## Goal of the exercise:
Take every line from the records below that includes the word "energy".
START Data records
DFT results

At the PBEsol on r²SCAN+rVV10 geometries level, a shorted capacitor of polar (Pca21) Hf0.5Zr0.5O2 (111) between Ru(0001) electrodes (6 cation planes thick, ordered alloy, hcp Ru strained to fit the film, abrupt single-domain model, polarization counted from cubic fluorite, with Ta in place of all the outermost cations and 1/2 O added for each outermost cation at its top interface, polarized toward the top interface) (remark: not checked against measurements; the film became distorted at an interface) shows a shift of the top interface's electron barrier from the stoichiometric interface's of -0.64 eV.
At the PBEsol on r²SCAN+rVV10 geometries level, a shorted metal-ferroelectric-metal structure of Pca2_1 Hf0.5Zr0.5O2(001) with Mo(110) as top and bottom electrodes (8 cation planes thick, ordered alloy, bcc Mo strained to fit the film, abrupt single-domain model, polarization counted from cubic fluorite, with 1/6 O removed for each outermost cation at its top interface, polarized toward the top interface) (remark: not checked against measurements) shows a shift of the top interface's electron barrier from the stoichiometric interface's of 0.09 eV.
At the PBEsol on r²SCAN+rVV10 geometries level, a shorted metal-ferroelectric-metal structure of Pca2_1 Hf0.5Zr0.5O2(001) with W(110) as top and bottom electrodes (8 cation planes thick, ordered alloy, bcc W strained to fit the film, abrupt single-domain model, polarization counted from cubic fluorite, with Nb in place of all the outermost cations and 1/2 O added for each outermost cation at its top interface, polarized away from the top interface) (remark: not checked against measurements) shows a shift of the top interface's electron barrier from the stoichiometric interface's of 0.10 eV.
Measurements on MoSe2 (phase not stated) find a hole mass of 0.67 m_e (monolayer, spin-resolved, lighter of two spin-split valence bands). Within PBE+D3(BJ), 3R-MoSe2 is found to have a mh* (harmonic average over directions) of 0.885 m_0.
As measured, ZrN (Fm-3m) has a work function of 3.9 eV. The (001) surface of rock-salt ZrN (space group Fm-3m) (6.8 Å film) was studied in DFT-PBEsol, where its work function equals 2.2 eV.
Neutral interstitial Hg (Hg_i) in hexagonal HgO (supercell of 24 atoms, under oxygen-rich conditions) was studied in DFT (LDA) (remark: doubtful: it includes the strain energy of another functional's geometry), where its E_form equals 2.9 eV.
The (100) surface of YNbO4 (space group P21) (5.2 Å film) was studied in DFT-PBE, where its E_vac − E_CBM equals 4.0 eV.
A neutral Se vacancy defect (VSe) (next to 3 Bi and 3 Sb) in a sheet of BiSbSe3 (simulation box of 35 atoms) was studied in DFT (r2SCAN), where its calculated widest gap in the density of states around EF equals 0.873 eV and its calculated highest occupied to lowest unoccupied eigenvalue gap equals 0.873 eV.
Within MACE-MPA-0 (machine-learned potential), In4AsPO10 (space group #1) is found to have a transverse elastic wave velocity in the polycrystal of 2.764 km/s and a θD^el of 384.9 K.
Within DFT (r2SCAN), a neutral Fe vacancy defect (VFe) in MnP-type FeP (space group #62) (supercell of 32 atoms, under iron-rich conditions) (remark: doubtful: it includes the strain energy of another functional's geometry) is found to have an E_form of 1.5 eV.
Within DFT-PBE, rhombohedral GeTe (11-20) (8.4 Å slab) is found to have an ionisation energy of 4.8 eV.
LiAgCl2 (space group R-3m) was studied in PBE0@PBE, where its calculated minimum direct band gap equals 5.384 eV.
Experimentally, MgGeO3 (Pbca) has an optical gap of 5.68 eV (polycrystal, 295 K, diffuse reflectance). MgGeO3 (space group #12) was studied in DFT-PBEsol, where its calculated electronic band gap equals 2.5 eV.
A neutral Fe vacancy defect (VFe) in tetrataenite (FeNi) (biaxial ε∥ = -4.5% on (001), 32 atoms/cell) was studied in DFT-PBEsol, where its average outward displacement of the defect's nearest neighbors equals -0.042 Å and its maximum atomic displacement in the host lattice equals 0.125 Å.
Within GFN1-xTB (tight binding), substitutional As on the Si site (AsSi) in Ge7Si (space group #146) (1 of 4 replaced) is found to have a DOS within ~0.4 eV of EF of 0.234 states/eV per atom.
END Data records
## Exercise response:
Neutral interstitial Hg (Hg_i) in hexagonal HgO (supercell of 24 atoms, under oxygen-rich conditions) was studied in DFT (LDA) (remark: doubtful: it includes the strain energy of another functional's geometry), where its E_form equals 2.9 eV.
Within DFT (r2SCAN), a neutral Fe vacancy defect (VFe) in MnP-type FeP (space group #62) (supercell of 32 atoms, under iron-rich conditions) (remark: doubtful: it includes the strain energy of another functional's geometry) is found to have an E_form of 1.5 eV.
Within DFT-PBE, rhombohedral GeTe (11-20) (8.4 Å slab) is found to have an ionisation energy of 4.8 eV.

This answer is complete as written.